Growing Figs in Cold Climates
Author Lee Reich
New Society Publishers, 115 pages, $24.99
Reviewed by Elizabeth Gabriel
I’ve known Lee’s work for decades since first becoming interested in permaculture and perennial production. His book Uncommon Fruits for Every Garden sits on our shelf with a tattered cover, held together with masking tape after referencing it so many times. Since moving from Washington, D.C. - where figs are easy-to-grow street trees - back to the Finger Lakes, I’ve successfully killed at least a dozen figs despite growing Hardy Chicago (the only cold variety I was aware of until reading this book). So I was thrilled when Lee asked TNF to review this new book.
Overall, and as is expected from Lee, he provides a botanically informative book with digestible how-to descriptions about growing methods and pruning that a gardener or farmer can implement. For readers not yet interested in growing figs, he helps a reader fall in love with the possibility as he tells of various wonders about this “subtropical plant, that tolerates subfreezing temperatures” such as: “A fig tree might bear fruit on new, growing shoots; on one-year-old stems; or on both new, growing shoots and on one-year-old stems” and “Figs bear fast, sometimes in the first season after being rooted from cuttings!” The appeal to cultivate these plants continues to grow as he describes the fig's tolerance of abuse and frost damage and as gorgeous photos of prolific fig trees adorn the book.

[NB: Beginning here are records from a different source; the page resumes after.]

r²SCAN predicts that ordered MgSn<sub>0.5</sub>Si<sub>0.5</sub>N<sub>2</sub> [I-42m] has a κ<sub>ph</sub>,a (300 K, r2SCAN BTE) of 53.08 W/m·K, a κ<sub>ph</sub>(300 K) parallel to b from the Peierls–Boltzmann equation at the r²SCAN level of 53.08 W/m·K, a phonon thermal conductivity along the c axis at 300 K from r2SCAN Boltzmann transport calculations of 41.86 W/m·K, a thermal-conductivity-weighted median phonon mean free path at 300 K from r2SCAN BTE calculations of 213.5 nm, a lattice contribution to the thermal conductivity at 300 K (directional average, single isotope per element, r2SCAN + BTE) of 55.24 W/m·K and a Γ<sub>4ph</sub>/Γ<sub>total</sub> of heat-carrying phonons at 300 K (r2SCAN, BTE) of 1.6 %.
r2SCAN+rVV10 gives RhSiSe [Pbca] a κ<sub>ph</sub>,a (300 K, r2SCAN BTE) of 14.62 W/m·K, a κ<sub>ph</sub>(300 K) parallel to b from the Peierls–Boltzmann equation at the r²SCAN level of 23.69 W/m·K, a phonon thermal conductivity along the c axis at 300 K from r2SCAN Boltzmann transport calculations of 18.35 W/m·K, a thermal-conductivity-weighted median phonon mean free path at 300 K from r2SCAN BTE calculations of 99.8 nm, a lattice contribution to the thermal conductivity at 300 K (directional average, single isotope per element, r2SCAN + BTE) of 19.77 W/m·K and a Γ<sub>4ph</sub>/Γ<sub>total</sub> of heat-carrying phonons at 300 K (r2SCAN, BTE) of 2.1 %.
r²SCAN predicts that CaAs<sub>2</sub>O<sub>6</sub> [C2/c] has a κ<sub>ph</sub>,a (300 K, r2SCAN BTE) of 1.96 W/m·K, a κ<sub>ph</sub>(300 K) parallel to b from the Peierls–Boltzmann equation at the r²SCAN level of 1.57 W/m·K, a phonon thermal conductivity along the c axis at 300 K from r2SCAN Boltzmann transport calculations of 3.54 W/m·K, a thermal-conductivity-weighted median phonon mean free path at 300 K from r2SCAN BTE calculations of 4.2 nm, a lattice contribution to the thermal conductivity at 300 K (directional average, single isotope per element, r2SCAN + BTE) of 2.29 W/m·K and a Γ<sub>4ph</sub>/Γ<sub>total</sub> of heat-carrying phonons at 300 K (r2SCAN, BTE) of 29.9 %.
r²SCAN predicts that Hg2Ge2AsP3 [C2] (remark: without scattering by electrons) has a κ<sub>ph</sub>,a (300 K, r2SCAN BTE) of 1.89 W/m·K, a κ<sub>ph</sub>(300 K) parallel to b from the Peierls–Boltzmann equation at the r²SCAN level of 1.86 W/m·K, a phonon thermal conductivity along the c axis at 300 K from r2SCAN Boltzmann transport calculations of 1.98 W/m·K, a lattice contribution to the thermal conductivity at 300 K (directional average, single isotope per element, r2SCAN + BTE) of 1.89 W/m·K and a maximum directional lattice thermal conductivity at 300 K from the Boltzmann transport equation with r2SCAN of 2.00 W/m·K.
r²SCAN gives Cs<sub>4</sub>ZnGa<sub>2</sub>SnTe<sub>8</sub> [P2] a κ<sub>ph</sub>,a (300 K, r2SCAN BTE) of 0.28 W/m·K, a κ<sub>ph</sub>(300 K) parallel to b from the Peierls–Boltzmann equation at the r²SCAN level of 0.20 W/m·K, a phonon thermal conductivity along the c axis at 300 K from r2SCAN Boltzmann transport calculations of 0.64 W/m·K, a thermal-conductivity-weighted median phonon mean free path at 300 K from r2SCAN BTE calculations of 3.1 nm, a lattice contribution to the thermal conductivity at 300 K (directional average, single isotope per element, r2SCAN + BTE) of 0.35 W/m·K and a Γ<sub>4ph</sub>/Γ<sub>total</sub> of heat-carrying phonons at 300 K (r2SCAN, BTE) of 22.9 %.
r²SCAN gives α-tin(II) telluride a κ<sub>ph</sub>,a (300 K, r2SCAN BTE) of 1.94 W/m·K, a κ<sub>ph</sub>(300 K) parallel to b from the Peierls–Boltzmann equation at the r²SCAN level of 1.94 W/m·K, a phonon thermal conductivity along the c axis at 300 K from r2SCAN Boltzmann transport calculations of 1.61 W/m·K, a thermal-conductivity-weighted median phonon mean free path at 300 K from r2SCAN BTE calculations of 5.5 nm, a lattice contribution to the thermal conductivity at 300 K (directional average, single isotope per element, r2SCAN + BTE) of 1.85 W/m·K and a Γ<sub>4ph</sub>/Γ<sub>total</sub> of heat-carrying phonons at 300 K (r2SCAN, BTE) of 24.2 %. Experimentally, SnTe (Fm-3m) has a thermal conductivity of 9.1 W/(m K) (300 K).
Simulation summary

Within DFT-r2SCAN, BaFe2P2O8 in R-3 is found to have a formation enthalpy of -2.40 eV/atom.
La4O in Pm-3m was studied in DFT-r2SCAN, where its formation enthalpy equals -1.20 eV/atom.
SnSi4C2Ge3 in Imm2 was studied in PET-MAD-S 1.6 (machine-learned potential), where its formation enthalpy equals 0.28 eV/atom.
Within r2SCAN+D3(BJ), CoMnS2 in P-4m2 is found to have a formation enthalpy of -0.51 eV/atom.
WNi2Si3 in Pmc21 was studied in WC (remark: doubtful: it includes the strain energy of another functional's geometry), where its formation enthalpy equals -0.46 eV/atom.
Au4Pd2Ca in I4/mmm was studied in DFT-HSE06, where its formation enthalpy equals -0.45 eV/atom.
Within r2SCAN+rVV10, HfNi4P2 in P42/mnm is found to have a formation enthalpy of -0.82 eV/atom.
Within OFR2, AlNiIrY2 in Imm2 (remark: doubtful: it includes the strain energy of another functional's geometry) is found to have a formation enthalpy of -0.76 eV/atom.
Within optB88-vdW, GaPd8Ge2 in Immm (remark: doubtful: it includes the strain energy of another functional's geometry) is found to have a formation enthalpy of -0.42 eV/atom.
Ir12Fe2CrTa in Pmm2 was studied in PET-OMat-S (machine-learned potential) (remark: not the ground state), where its formation enthalpy equals -0.24 eV/atom.
Within DFT-HSE06, In2NiLu in Cmcm is found to have a formation enthalpy of -0.50 eV/atom.
AlGeP in P3m1 was studied in TM (remark: doubtful: it includes the strain energy of another functional's geometry), where its formation enthalpy equals -0.29 eV/atom.
Within DFT-r2SCAN, UHf3N4 in Pm-3m is found to have a formation enthalpy of -1.76 eV/atom.
Within AM05, Ag3SnSb in P21/m (remark: doubtful: it includes the strain energy of another functional's geometry) is found to have a formation enthalpy of 0.03 eV/atom.
Ti8C3N2 in C2/m was studied in PET-MAD-S 1.6 (machine-learned potential), where its formation enthalpy equals -1.24 eV/atom.
Within PET-OMat-S (machine-learned potential), Ni2PdPt3Fe6 in P4/mmm is found to have a formation enthalpy of -0.12 eV/atom.
TlHg2CsTe2Se2 in C2 was studied in DFT-PBEsol, where its formation enthalpy equals -0.35 eV/atom.
GaNi2Y2 in Immm was studied in DFT (LDA) (remark: doubtful: it includes the strain energy of another functional's geometry), where its formation enthalpy equals -0.59 eV/atom.
Zn2Cd3SeTe2S2 in Pm was studied in MACE-MPA-0 (machine-learned potential), where its formation enthalpy equals -0.56 eV/atom.
HgCdZn2TeSe3 in Cm was studied in SevenNet-0+D3(BJ) (machine-learned potential), where its formation enthalpy equals -0.46 eV/atom.
Within DFT-HSE06, Ba2La2SbAs in Cmcm is found to have a formation enthalpy of -1.03 eV/atom.
Y3Si4 in Cmcm was studied in PET-MAD-S 1.6 (machine-learned potential), where its formation enthalpy equals -0.76 eV/atom.
Within MACE-MPA-0 (machine-learned potential), In2TaNbO8 in C2 is found to have a formation enthalpy of -2.39 eV/atom.
Within DFT (LDA), HgZn2Se2Te in P3m1 (remark: doubtful: it includes the strain energy of another functional's geometry) is found to have a formation enthalpy of -0.39 eV/atom.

A neutral Sr vacancy (V(Sr)) in Sr₃InO (Pm3̄m) (40-atom cell) was studied in r²SCAN, where its average outward movement of the atoms coordinating the defect site equals 0.173 Å and its largest atomic shift in the host crystal equals 0.190 Å.
Within r2SCAN+D3(BJ), a neutral Se vacancy (site 4 of 4) in HfPt3Se8 (P-3m1) (36-atom cell) is found to have an average outward movement of the atoms coordinating the defect site of 0.000 Å and a largest atomic shift in the host crystal of 0.124 Å.
A neutral Y-on-Mn antisite in YMnSi (Pnma) (24-atom cell) was studied in r²SCAN, where its average outward movement of the atoms coordinating the defect site equals 0.158 Å and its largest atomic shift in the host crystal equals 0.175 Å.
Within PBEsol, a neutral In antisite on the Pd site (In(Pd)) (next to 6 In and 3 U) in UPdIn (P31m) (27-atom cell) is found to have an average outward movement of the atoms coordinating the defect site of 0.098 Å and a largest atomic shift in the host crystal of 0.135 Å.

The book provides excellent visual depictions to show various techniques to prune for a breba crop (crop born on one-year-old stems), main crop and for root pruning. He also briefly explains 5 methods for growing figs in cold climates - something I’ve always wondered - each with a pros and cons list; “(1) container, (2) plant in ground each spring, dig up each fall, (3) swaddle stems, (4) lay down or bury stems, and (5) in ground, in cool or unheated greenhouse or hoop house.”
All this notwithstanding, the book’s surprisingly casual tone and somewhat odd style of requesting permission from the reader (the first paragraph of the book ends with “what’s up?”, followed by two section headings titled “Let me elaborate” and “Let me digress”) within the first few chapters caught me off guard and slightly distracted me from the depth of information the book seems to want to provide - and I’m looking for.
In chapter 4 “What Kind of Cold Do You Have?”, Lee discusses three different types of cold climates; “Region 1: Frigid winters, hot summers; Region 2: Frigid winters, cool summers; and Region 3: Coldish winters, cool summers”. He clearly explains the characteristics between these regions; he mentions (and displays) Hardiness and Heat Zone maps, and explains that the absolute cold and heat temperatures these maps depict don’t tell the whole story because “when cold arrives”, how much cold is also important to plants as well as rainfall and drought. Since he points out the limitations of the Zone maps, this section would be strengthened if Lee provided an overlay map of his “3 cold-climate Fig Regions” with these two Zone maps and average rainfall maps. Further, while it sounds important for a grower to know which Fig Region they are in, I was eagerly waiting for this section to provide guidance about what to do in my region - which variety to grow, which pruning method to choose, etc.- but it does not. (Some of this is offered later in the book, but not all).
What varieties should we in the Northeast plant for production? On page 73, Lee literally says “Sorting out fig varieties is a mess,” and yet he provides a helpful overview of 16 varieties he’s determined to do well in any of the 3 cold Regions because they all set good breba and/or main crops that ripen relatively early, ripen in cool summers, are more tolerant to low temperatures, and taste good. According to this section, Hardy Chicago was a reasonable choice in my Region 1 (although it isn’t mentioned in the subsequent charts provided on pages 83-85), but I think I’ll try a hardy more dwarf variety like Alma, Celeste or Verte next time in my small greenhouse. That raises my final point - an expanded chart with clear headings such as fig variety, breva or main crop potential, fruit size/color/texture, leaf size & shape, tree size, level of hardiness, ripening notes, recommended pruning approaches as per variety, Fig Region and growing method would more easily help a reader make decisions and grow figs successfully; perhaps in the next edition?
The book is definitely useful and I recommend it for hobby growers in the Northeast trying figs for the first time and for those with some experience wanting to fine-tune their pruning styles, and expand their growing methods. Lee also provides a list of sources for buying plants and social media groups to connect with to further your learning.